Wednesday, August 15, 2012

80-20 rule - or collaborative filtering in practice

Many papers are written about new collaborative filtering methods and approaches. After reading tens of papers and talking to tens of companies I have some insight I would like to share here. I call it the 80-20% collaborative filtering rule. My guess that this rule is a common knowledge for people who are working on collaborative filtering, but I did not see it written or discussed anywhere, so I thought it will be useful to bring it to light.

I will start with an example, but I believe that the rule holds generally across many domains. I just got back from the KDD cup workshop in Beijing. The first presentation by Tianqi Chen from SJTU who won the first place in track 1. Here is a summary of the results obtained by his team: Note, that the basic method, item based collaborative filtering got a score of 34.0 %
While a combination of an additional 7 methods got a score of 42.7 %. Now divide
34.0 / 42.7 = 0.796. Namely, the basic method has 79.6% accuracy of the most sophisticated method! And of course it is way simpler.

Now let's jump to the results of the second track. A team from the NUTA had the following result:
The simplest model (Naive bayes) got 0.776. Their best predicted model using all the fancy method is: 0.8069. Namely, the simple model gave 96% accuracy!

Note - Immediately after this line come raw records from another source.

First-principles data

Task: estimate the r²SCAN-D4//ωB97X-D3(BJ) result for the gas-phase dissociative ionization e⁻ + BEt2Cl → BEt2⁺ + Cl + 2 e⁻ (remark: not checked against measurements).
Answer: thermodynamic threshold energy at 0 K 11.21 eV

Q: What does transition-state theory on ωB97M-V//r²SCAN+rVV10 give for the reaction N-H* + Ru(tmm)(CO)3 → N-Ru(CO)3(tmm·H)* (Ru(tmm)(CO)3 = tricarbonyl(trimethylenemethane)ruthenium) on a-Si3N4 with 4.3 F/nm² and 4.3 NH/nm² (A = 1.16 nm², P = 10 Pa) (remark: r2SCAN+rVV10 missed its lab check on sticking probabilities; its edge-sharing tetrahedra may be unusually reactive; one patch of a glass that a learned potential made; the saddle may be that of another motion; the slab has a lower form)?
A: The Arrhenius activation energy for reaction from the adsorbed state (250 °C) is 1.64 eV, the log10 of the rate constant from the adsorbed state in s⁻¹ at 250 °C is -3.4, the log k_b (base 10, backward reaction, s⁻¹) at 250 °C is -0.5 and the log10 of the site-normalized forward reaction rate in s⁻¹ at 250 °C, treating the reaction as irreversible is -10.3.

Q: What does HSE06 on r²SCAN geometries give for a Zn atom (bonded to 4 O; 2.94 Å from the defect) at interstitial H (charge -1; as a hydroxyl; nearest metals Zn at 2.4 Å, Zn at 2.5 Å, In at 2.5 Å, Zn at 2.5 Å and In at 2.9 Å) in In-Ga-Zn oxide (amorphous, 5:1:6 metal atomic ratio) (remark: such values missed their lab check; a learned potential made the glass; metals trap two of the electrons, and in HSE06 such forms are almost never as stable as charge +1; includes a lasting rearrangement of the glass)?
A: The electric quadrupole interaction constant C_Q(⁶⁷Zn) is 23.7 MHz.

Q: What does ωB97M-V//ωB97X-D3(BJ) give for the gas-phase dissociation GeH2(tBu)⁻ → GeH2 + tBu⁻ (remark: not checked against measurements)?
A: The dissociation energy at 0 K is 3.45 eV.

Q: What does rev-vdW-DF2 give for O3 adsorbed on TiN(111), with a full layer of O in the places of the next N (coverage 1.08 per nm², intact) (remark: not checked against measurements; an idealized termination; at best metastable, as a reacted form is lower in r2SCAN+rVV10; a bond of the surface opens)?
A: The electronic adsorption energy ΔE_ads, exothermic negative is -3.05 eV.

Q: What does CCSD(T)//PBE0-D3(BJ) give for the gas-phase reaction WO2Cl2 + H2 → WO2HCl + HCl (remark: not checked against measurements)?
A: The ΔrH(298 K) is 115.8 kJ mol⁻¹.

Q: What does rev-vdW-DF2 give for SiCl3F* → SiCl2F* + Cl* on C49 TiSi2(021) (Si-terminated, a < c < b setting) (remark: not checked against measurements)?
A: The ΔE of reaction with adsorbates at infinite separation is -1.14 eV.

Task: estimate the r²SCAN+rVV10 result for the ligand transfer F* + Sn(acac)2 → acac* + SnF(acac), which hands acac to a top Zn atom (originally bonded to 4 F and 1 O) on fluorinated wurtzite ZnO(10-10) with 11.9 F/nm² (1.34 nm² supercell) (remark: the saddle may be that of another motion; the surface is metastable, as it has a lower form).
Answer: ZPE correction to the activation energy from the adsorbed state -0.02 eV and ZPE(TS) − ZPE(separated reactants) -0.02 eV

Q: What does ωB97M-V/SMD//B3LYP-D4 give for the second transition state in the aqueous cleavage of the Si-C bond of Si(OH)3-CH2SiH3 (a cluster model of SiC or SiCO) by HF2⁻ (1 further explicit water, etchant at 1 mol/L, associative path; at this point: Si-C breaks and H transfer)?
A: The Si-C Wiberg bond order (bond to the leaving group) is 0.21, the central Si atomic charge (IAO) is 1.93 e and the IAO partial charge of the leaving carbon atom is -1.21 e.

Q: What does CCSD(T)//ωB97X-D3(BJ) give for WCl2(OH) → WCl(OH) + Cl (gas phase) (remark: not checked against measurements; a ground state's spin is unsure)?
A: The bond dissociation energy at 0 K is 4.19 eV.

Task: estimate the optB86b-vdW on r²SCAN geometries result for copper diffusion via vacancies in tetragonal molybdenum disilicide (MoSi2) (I4/mmm) (substituting for Si, as a complex with a vacant Si site) (remark: not checked against measurements; may not be converged with the cell's size; a lower, disordered structure isn't counted).
Answer: solute–vacancy binding energy (positive = attractive) -0.63 eV

Q: What does RPBE give for interstitial H at the coincidence interface of CoAl(110) with Si-terminated 3C-SiC(111) (solute coverage 1 atom per 0.90 nm², 8:11 coincidence cell, 12.4° rotation, SiC strained 3.1% and -3.3%) (remark: the same calculation in r2SCAN missed its lab check; an idealized interface, with no sites tried inside the SiC; the host has moments that may be an artifact; the interface was relaxed in a higher electronic state)?
A: The effect of solute on work of separation, per solute atom, Rice-Wang (positive = cohesion-enhancing, negative = embrittling), CoAl-side fracture surface carrying the solute is -0.59 eV.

Anyway, I can continue on and on, checking other contest results like Netflix and KDD CUP 2011. The bottom line is that typically the simpler methods gives an accuracy of 80% or more.
From talking to many companies who are working on collaborative filtering, 95% of them are happy if they have the basic models working right.

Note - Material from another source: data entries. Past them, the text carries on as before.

First-principles data

VPSe [Immm] by r²SCAN (remark: doubtful; without LO-TO splitting) => highest zone-center phonon 384 cm⁻¹
cesium hydride [R3m] by PBEsol => lowest optical phonon at the zone centre (negative if imaginary) 36.70 cm⁻¹, mean electronic relative permittivity 3.334, long-wavelength refractive index (mean over directions) 1.826, birefringence (extraordinary less ordinary index) 0.047; vs observed: CsH (Fm-3m): refractive index 1.28 (at 589 nm)
ruthenium palladium oxide RuPdO₂ [R3̄m] by PET-OMAD-S (machine-learned potential) => volume 11.1 Å³ per atom
intermetallic MgAg₃ [P6₃/mmc], at the lattice parameters of PdAg₃ by r²SCAN => resistivity from phonons at 300 K (in the basal plane) 3.280 μΩ cm, resistivity from phonons at 300 K (along c) 2.484 μΩ cm, electron-phonon coupling constant λ 0.169, electrons' mean free path at 300 K 35.31 nm
Sc2InAlN4 [C2/m], -2.4% uniaxial strain along [100] by PBEsol => calculated band gap 1.48 eV
KCs4CuO2Se [P4/mmm] by RS-DDH => calculated band gap 2.96 eV
intermetallic Nb₂GaAl₃ [R3̄m] by HSE06 => density of states within about 0.2 eV of the Fermi level 0.489 states/eV per atom
scandium indium aluminum nitride ScInAl₂N₄ [P4̄m2] by SCAN => calculated band gap 2.35 eV
M-LiTa₃O₈ by r²SCAN => static dielectric constant 26.7
HfAsBi [P4/nmm] by PET-MAD-S 1.6 (machine-learned potential) => volume 23.9 Å³ per atom
intermetallic AgPtCu₄ [F4̄3m] by EAM (force field) => shear modulus (Hill average) 60.43 GPa, Young's modulus (Hill average) 159.7 GPa, elastic constant C11 212.9 GPa, elastic constant C12 117.5 GPa, elastic constant C44 70.80 GPa, Poisson's ratio (Hill average) 0.322
intermetallic IrCoZnGa [F4̄3m] by AM05 => density of states within about 0.2 eV of the Fermi level 0.436 states/eV per atom, mean Fermi velocity 5.183 10⁵ m/s
BaNiBiO6 [P312] by PBEsol => transverse speed of sound in a polycrystal 1.911 km/s, elastic Debye temperature 259.6 K
Ga₄Al₂P₃As₃ [P4̄m2], +4.5% strain applied along the [100] axis by PET-OMat-S (machine-learned potential) => volume 22.7 Å³ per atom
La3HF2Cl6 [Cm] by SevenNet-l3i5+D3(BJ) (machine-learned potential) => volume 22.8 Å³ per atom
sodium iron oxide Na₂FeO₂ [P3̄m1] by PBEsol (remark: not the ground state) => magnetic moment 0.93 μB per atom
SrAu2ZnSn [I-4m2] by PET-MAD-S 1.6 (machine-learned potential) => formation energy -0.56 eV per atom
sinoite (disilicon dinitride oxide), +1.6% (100) biaxial strain, out-of-plane dimension fixed by evGW0@PBEsol => calculated band gap 6.99 eV
intermetallic LaPd₂Al [R3̄m] by PET-OMAD-S (machine-learned potential) => formation energy -0.83 eV per atom
As₄SOSe₄ [Cm] by rSCAN (remark: doubtful: it includes the strain energy of another functional's geometry) => energy of mixing from As2SSe2 and As2OSe2 in the C2/m structure 21.82 meV/atom
zirconium molybdenum tungsten nitride ZrMoW₂N₂ [Amm2] by r²SCAN => formation energy -0.42 eV per atom
calcium tin telluride CaSnTe₂ [R3̄m] by PET-MAD-S 1.6 (machine-learned potential) => elastic constant C44 36.38 GPa, Poisson's ratio (Hill average) 0.230, longitudinal speed of sound in a polycrystal 3.731 km/s, transverse speed of sound in a polycrystal 2.208 km/s, elastic Debye temperature 227.7 K
indium tin antimonide InSnSb [P6₃mc], uniaxially strained by +2.4% along [0001], zero transverse strain by PBEsol => density of states within about 0.2 eV of the Fermi level 0.442 states/eV per atom, energy relative to the unstrained cell 3.040 meV/atom, uniaxial stress, positive in tension 1.367 GPa
calcium iron copper oxide Ca₃FeCu₂O₆ [C2/m] by LDA => magnetic moment 0.28 μB per atom
LaIrSiN [P4/nmm] by r²SCAN => phonon-limited resistivity at 300 K 36.5 μΩ cm
KAlSeTe [I212121], on the lattice of AgAlSeTe by PBEsol => lowest optical phonon at the zone centre (negative if imaginary) -88.97 cm⁻¹, mean electronic relative permittivity 5.583, long-wavelength refractive index (mean over directions) 2.363
Ga3NAs2 [P3m1], +2.4% biaxial strain in the (10-10) plane by HSEsol => volume 18.9 Å³ per atom
aluminum carbide Al₂C [P3̄m1], at the lattice parameters of Al₂B by HISS => density of states within about 0.2 eV of the Fermi level 0.292 states/eV per atom
intermetallic Mg₂LaZn₄ [I4/mmm] by HSE06 (remark: doubtful: it includes the strain energy of another functional's geometry) => formation energy -0.24 eV per atom
intermetallic HfRu₂In [Fm3̄m] by PBEsol+DMFT => largest lasting moment of a d shell in the paramagnet 0.128 μB, largest instantaneous moment of a d shell 1.456 μB, mass enhancement of the quasiparticles 1.147
MgGeS₂ [R3̄m] by PET-OMat-S (machine-learned potential) (remark: without LO-TO splitting) => highest zone-center phonon 264 cm⁻¹
lead thiosilicate [Ama2] by PBEsol (remark: without LO-TO splitting) => highest zone-center phonon 504 cm⁻¹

Here is some quote from Netlix technical blog (bold marking is mine):
If you followed the Prize competition, you might be wondering what happened with the final Grand Prize ensemble that won the \$1M two years later. This is a truly impressive compilation and culmination of years of work, blending hundreds of predictive models to finally cross the finish line. We evaluated some of the new methods offline but the additional accuracy gains that we measured did not seem to justify the engineering effort needed to bring them into a production environment.
In other words, some of the fancy methods that justify publishing a research track paper, or winning an epsilon accuracy contest, are simply not worth the effort of practical deployment.